The first plant, with an initial investment of $10 million, would be constructed in Assam starting late this year or early in 2009. The facility is expected to be completed within one year.
Another plant, which would produce shrimp feed, would be located in Gujarat. The exact location and investment cost have yet to finalised, he said.
So far, CP has invested $60 million in India in two feed plants that employ more than 400 people, said Mr Pinij.
Given its large population of more than one billion, Mr Pinij said India provided a huge opportunity for Thai companies.
’’Indians have been changing their lifestyles with many more people starting to prefer dining out. Ready-to-eat food and consumer electronics such as televisions and washing machines are now in high demand,’’ he said.
’’There is a huge number of young Indians, 40% of whom are middle-class consumers who have high purchasing power.’’
However, he said, impediments remain for businesses in the form of time-consuming customs clearance and regulations, while trucking and port labour strikes happen occasionally.
As the caste system still exerts a powerful hold on Indian society, Mr Pinij said that Thai businesses needed to be careful about cultural differences, adding that state governments might have different rules and viewpoints from the federal government.
Bilateral trade between Thai and India last year was worth $4.7 billion, compared with $1.5 billion before the two countries’ free-trade agreement (FTA) took effect four years ago, according to figures from the Commerce Ministry’s Trade Negotiation Department.
So far, only 82 items are covered under the FTA with import tariffs cut to zero.
’’Negotiations to bring almost 6,000 additional items to be under the FTA are about to conclude, hopefully by October,’’ said Chana Kararatanadilok, the department’s deputy director-general. ’’We expect the extension of the Thailand-India FTA to take effect by July 2009 at the soonest.’’

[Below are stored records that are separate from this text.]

# Thermal conductivity of the lattice: K8MnZn2Co2Cu2PtF24, polymorph S416

The nominal charges in K8MnZn2Co2Cu2PtF24 are K +1, Mn +2, Zn +2, Co +2, Cu +2, Pt +2 and F -1.

Thermal conductivity of the lattice of polymorph S416, from three-phonon and isotope scattering in the learned potential (phono3py, relaxation times, with the terms between branches)
| T (K) | Mean over directions (W/(m K)) | Share from coherence between branches |
| --- | --- | --- |
| 100 | 1.08 | 36% |
| 200 | 1.01 | 62% |
| 300 | 0.975 | 72% |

However, sectors such as agriculture, textiles and garment, and automobiles were completely excluded from the FTA, Mr Chana said. As a result, Thai companies in these sectors would be better advised to invest in India to reach the vast market directly.
Thai Summit, Thailand’s largest automotive parts producer, is currently building its fourth factory in India, he added.

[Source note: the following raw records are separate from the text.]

# Growing a film: the amorphous limit and substrates: Sn5PbCO4, polymorph S52

The nominal charges in Sn5PbCO4 are Sn +2, Pb +2, C -4 and O -2.

Five copies of S1, of 132 atoms each, were melted in the learned potential at 1600 K, which is superheated and no melting point, and held there for 8 ps. Each liquid was relaxed as it stood, and also cooled from 1200 to 320 K at 27.5 K/ps and then relaxed.

To melt it, the crystal was expanded and heated in steps. The slowest element's mean square displacement in each step, as the median of the five, and then in each held liquid over its second half:
```
1200 K  3.06 Å²
1600 K  7.65 Å²
in the liquids: 12.7 15.4 13.8 11.6 12.7 Å²
```

Energies in meV/atom at 0 K. Strongest Bragg peak (S1 has 0.45; above 0.5 not counted as a glass, a test that a recrystallised sample would pass here). Share of the nominal anions bonded to another one.
```
melt  quench   E - E(S1)  V/V(S1)  Bragg peak  paired anions
   1  at once      +75.7     1.06        0.15           0.78
   2  at once      +62.4     1.05        0.14           0.80
   3  at once      +68.1     1.04        0.16           0.77
   4  at once      +60.5     1.03        0.13           0.80
   5  at once      +87.3     1.05        0.15           0.73
   1  cooled       +28.6     1.02        0.15           0.78
   2  cooled       +32.9     1.02        0.16           0.80
   3  cooled       +47.3     1.03        0.12           0.77
   4  cooled       +30.6     1.04        0.14           0.78
   5  cooled       +52.6     1.06        0.19           0.73
at once: 5 glasses, lowest +60.5, mean +70.8, standard deviation 11.0
cooled: 5 glasses, lowest +28.6, mean +38.4, standard deviation 10.8
```

The samples are small and were cooled in picoseconds, so a real amorphous film would lie lower, and the limit is an upper bound. The standard deviation is between melts, and leaves out the error of the potential. Only lattices were compared, with nothing calculated of the interface or of reactions at it. Matches in large cells often arise by chance.

The pair distribution of all atoms in S1 and in the cooled glasses, broadened by 0.05 Å.

Each close polymorph's matches follow. Planes are indexed in the conventional cell on the first line, and a positive strain stretches the film.

```
S52: P1, a b c 7.476 9.041 14.177, angles 77.0 87.1 89.0, from DFT
substrate  face        film plane  cells, film:substrate  area (Å²)  film's strains (%)
LaAlO3     (0 1 -1 2)  (0 1 1)                       1:4      114.4  +2.87 -0.78
substrates that match: 1 of 29
```

```
F1: P1, a b c 7.478 8.844 14.624, angles 99.1 103.6 90.0, from DFT, at this ordering's positions with shared sites taken as one
substrate  face        film plane  cells, film:substrate  area (Å²)  film's strains (%)
Cu         (1 1 1)     (0 0 1)                      1:12       65.9  +1.02 -1.38
BaF2       (1 1 1)     (0 0 1)                       1:4       65.8  +0.99 -1.40
CaF2       (0 0 1)     (0 1 -1)                      1:8      117.2  +2.64 -1.33
substrates that match: 3 of 29
```

```
F2: P1, a b c 7.720 8.566 14.467, angles 81.6 80.0 89.9, from DFT, at this ordering's positions with shared sites taken as one
substrate  face        film plane  cells, film:substrate  area (Å²)  film's strains (%)
Cu         (1 1 1)     (0 0 1)                      1:12       65.9  +1.82 -2.16
BaF2       (1 1 1)     (0 0 1)                       1:4       65.8  +1.79 -2.18
Au         (1 1 1)     (0 1 0)                      1:15      109.3  +0.60 -1.16
MgO        (1 1 1)     (0 1 0)                      1:15      113.8  +2.64 +0.85
substrates that match: 4 of 29
```

```
F3: P1, a b c 7.948 8.239 14.442, angles 97.1 98.3 90.2, from DFT, at this ordering's positions with shared sites taken as one
substrate  face        film plane  cells, film:substrate  area (Å²)  film's strains (%)
MgAl2O4    (0 0 1)     (0 0 1)                       1:2       65.0  +1.48 -2.14
Ge         (0 0 1)     (0 0 1)                       1:4       63.9  +0.62 -2.96
LiF        (0 0 1)     (0 1 0)                      1:14      110.7  +0.13 -2.64
substrates that match: 3 of 29
```

```
S105: P1, a b c 7.993 8.144 14.849, angles 81.8 79.4 89.8, from DFT
substrate  face        film plane  cells, film:substrate  area (Å²)  film's strains (%)
MgAl2O4    (0 0 1)     (0 0 1)                       1:2       65.0  +0.91 -1.00
Ge         (0 0 1)     (0 0 1)                       1:4       63.9  +0.05 -1.83
GaAs       (0 0 1)     (0 0 1)                       1:4       63.8  -0.03 -1.91
KTaO3      (0 0 1)     (0 0 1)                       1:4       63.4  -0.35 -2.23
LiF        (0 0 1)     (0 0 1)                       1:8       63.3  -0.47 -2.35
MgO        (1 1 1)     (0 1 0)                      1:15      113.8  -0.31 -2.13
substrates that match: 6 of 29
```

```
S48: P1, a b c 7.725 8.534 14.446, angles 82.2 82.4 89.8, from DFT
substrate  face        film plane  cells, film:substrate  area (Å²)  film's strains (%)
Cu         (1 1 1)     (0 0 1)                      1:12       65.9  +2.21 -2.23
BaF2       (1 1 1)     (0 0 1)                       1:4       65.8  +2.18 -2.25
LiF        (0 0 1)     (0 1 0)                      1:14      110.7  +2.97 -2.79
substrates that match: 3 of 29
```

```
S291: P1, a b c 5.630 5.667 16.501, angles 86.9 80.9 90.0, from DFT
substrate  face        film plane  cells, film:substrate  area (Å²)  film's strains (%)
GaAs       (0 0 1)     (0 0 1)                       1:2       31.9  +0.35 -0.31
Ge         (0 0 1)     (0 0 1)                       1:2       32.0  +0.43 -0.23
KTaO3      (0 0 1)     (0 0 1)                       1:2       31.7  +0.02 -0.63
LiF        (0 0 1)     (0 0 1)                       1:4       31.6  -0.10 -0.75
MgAl2O4    (0 0 1)     (0 0 1)                       1:1       32.5  +1.28 +0.62
NaCl       (0 0 1)     (0 0 1)                       1:2       30.8  -1.40 -2.04
substrates that match: 10 of 29, the first 6 shown
```

```
S219: P1, a b c 5.630 5.687 16.280, angles 91.9 94.1 90.1, from DFT
substrate  face        film plane  cells, film:substrate  area (Å²)  film's strains (%)
Ge         (0 0 1)     (0 0 1)                       1:2       32.0  +0.44 -0.58
GaAs       (0 0 1)     (0 0 1)                       1:2       31.9  +0.36 -0.66
KTaO3      (0 0 1)     (0 0 1)                       1:2       31.7  +0.03 -0.98
LiF        (0 0 1)     (0 0 1)                       1:4       31.6  -0.09 -1.10
MgAl2O4    (0 0 1)     (0 0 1)                       1:1       32.5  +1.29 +0.27
NaCl       (0 0 1)     (0 0 1)                       1:2       30.8  -1.39 -2.39
substrates that match: 10 of 29, the first 6 shown
```

```
S140: Cc, a b c 32.524 5.628 5.666, angles 90.0 97.4 90.0, from DFT
substrate  face        film plane  cells, film:substrate  area (Å²)  film's strains (%)
GaAs       (0 0 1)     (1 0 0)                       1:2       31.9  +0.38 -0.30
Ge         (0 0 1)     (1 0 0)                       1:2       32.0  +0.46 -0.21
KTaO3      (0 0 1)     (1 0 0)                       1:2       31.7  +0.06 -0.62
LiF        (0 0 1)     (1 0 0)                       1:4       31.6  -0.06 -0.74
MgAl2O4    (0 0 1)     (1 0 0)                       1:1       32.5  +1.32 +0.64
NaCl       (0 0 1)     (1 0 0)                       1:2       30.8  -1.37 -2.03
substrates that match: 9 of 29, the first 6 shown
```

```
S252: Pc, a b c 16.343 5.627 5.673, angles 90.0 96.7 90.0, from DFT
substrate  face        film plane  cells, film:substrate  area (Å²)  film's strains (%)
GaAs       (0 0 1)     (1 0 0)                       1:2       31.9  +0.41 -0.41
Ge         (0 0 1)     (1 0 0)                       1:2       32.0  +0.49 -0.32
KTaO3      (0 0 1)     (1 0 0)                       1:2       31.7  +0.08 -0.73
LiF        (0 0 1)     (1 0 0)                       1:4       31.6  -0.04 -0.85
MgAl2O4    (0 0 1)     (1 0 0)                       1:1       32.5  +1.35 +0.53
NaCl       (0 0 1)     (1 0 0)                       1:2       30.8  -1.34 -2.14
substrates that match: 9 of 29, the first 6 shown
```

```
S363: Pc, a b c 16.350 5.634 5.679, angles 90.0 96.1 90.0, from DFT
substrate  face        film plane  cells, film:substrate  area (Å²)  film's strains (%)
Ge         (0 0 1)     (1 0 0)                       1:2       32.0  +0.35 -0.44
GaAs       (0 0 1)     (1 0 0)                       1:2       31.9  +0.27 -0.53
KTaO3      (0 0 1)     (1 0 0)                       1:2       31.7  -0.05 -0.85
LiF        (0 0 1)     (1 0 0)                       1:4       31.6  -0.18 -0.97
MgAl2O4    (0 0 1)     (1 0 0)                       1:1       32.5  +1.21 +0.41
NaCl       (0 0 1)     (1 0 0)                       1:2       30.8  -1.48 -2.26
substrates that match: 9 of 29, the first 6 shown
```

```
S258: P1, a b c 5.657 11.162 16.310, angles 86.0 88.0 89.9, from DFT
substrate  face        film plane  cells, film:substrate  area (Å²)  film's strains (%)
LiF        (0 0 1)     (0 0 1)                       1:8       63.3  +0.78 -0.58
KTaO3      (0 0 1)     (0 0 1)                       1:4       63.4  +0.90 -0.46
GaAs       (0 0 1)     (0 0 1)                       1:4       63.8  +1.23 -0.14
Ge         (0 0 1)     (0 0 1)                       1:4       63.9  +1.31 -0.06
NaCl       (0 0 1)     (0 0 1)                       1:4       61.6  -0.54 -1.88
MgAl2O4    (0 0 1)     (0 0 1)                       1:2       65.0  +2.17 +0.79
substrates that match: 9 of 29, the first 6 shown
```

```
S299: Pc, a b c 16.041 5.671 5.574, angles 90.0 93.7 90.0, from DFT
substrate  face        film plane  cells, film:substrate  area (Å²)  film's strains (%)
LiF        (0 0 1)     (1 0 0)                       1:4       31.6  +0.90 -0.81
KTaO3      (0 0 1)     (1 0 0)                       1:2       31.7  +1.02 -0.69
GaAs       (0 0 1)     (1 0 0)                       1:2       31.9  +1.35 -0.37
Ge         (0 0 1)     (1 0 0)                       1:2       32.0  +1.43 -0.29
NaCl       (0 0 1)     (1 0 0)                       1:2       30.8  -0.42 -2.11
MgAl2O4    (0 0 1)     (1 0 0)                       1:1       32.5  +2.30 +0.56
substrates that match: 13 of 29, the first 6 shown
```

Those substrates' conventional cells, in Å, as relaxed in r²SCAN+rVV10:
```
LaAlO3   R-3c      5.351 5.351 13.075
Cu       Fm-3m     3.561 3.561 3.561
BaF2     Fm-3m     6.166 6.166 6.166
CaF2     Fm-3m     5.413 5.413 5.413
Au       Fm-3m     4.103 4.103 4.103
MgO      Fm-3m     4.187 4.187 4.187
MgAl2O4  Fd-3m     8.064 8.064 8.064
Ge       Fd-3m     5.654 5.654 5.654
LiF      Fm-3m     3.977 3.977 3.977
GaAs     F-43m     5.649 5.649 5.649
KTaO3    Pm-3m     3.982 3.982 3.982
NaCl     Fm-3m     5.551 5.551 5.551
```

Chirasak Thanesnant, the Thai ambassador in Delhi, said that Thailand, India and Burma had also agreed to construct a road running from India to Thailand via Burma.
Construction has been started on the Thai and Indian sides but the Burmese military government is still finalising the route in that country as it seeks to avoid politically sensitive areas.
’’Once the road is finished, it would help facilitate trade and investment between Thailand and India,’’ Mr Chirasak said.
CPF shares closed yesterday on the the Stock Exchange of Thailand at 3.54 baht, unchanged, in trade worth 21.18 million baht.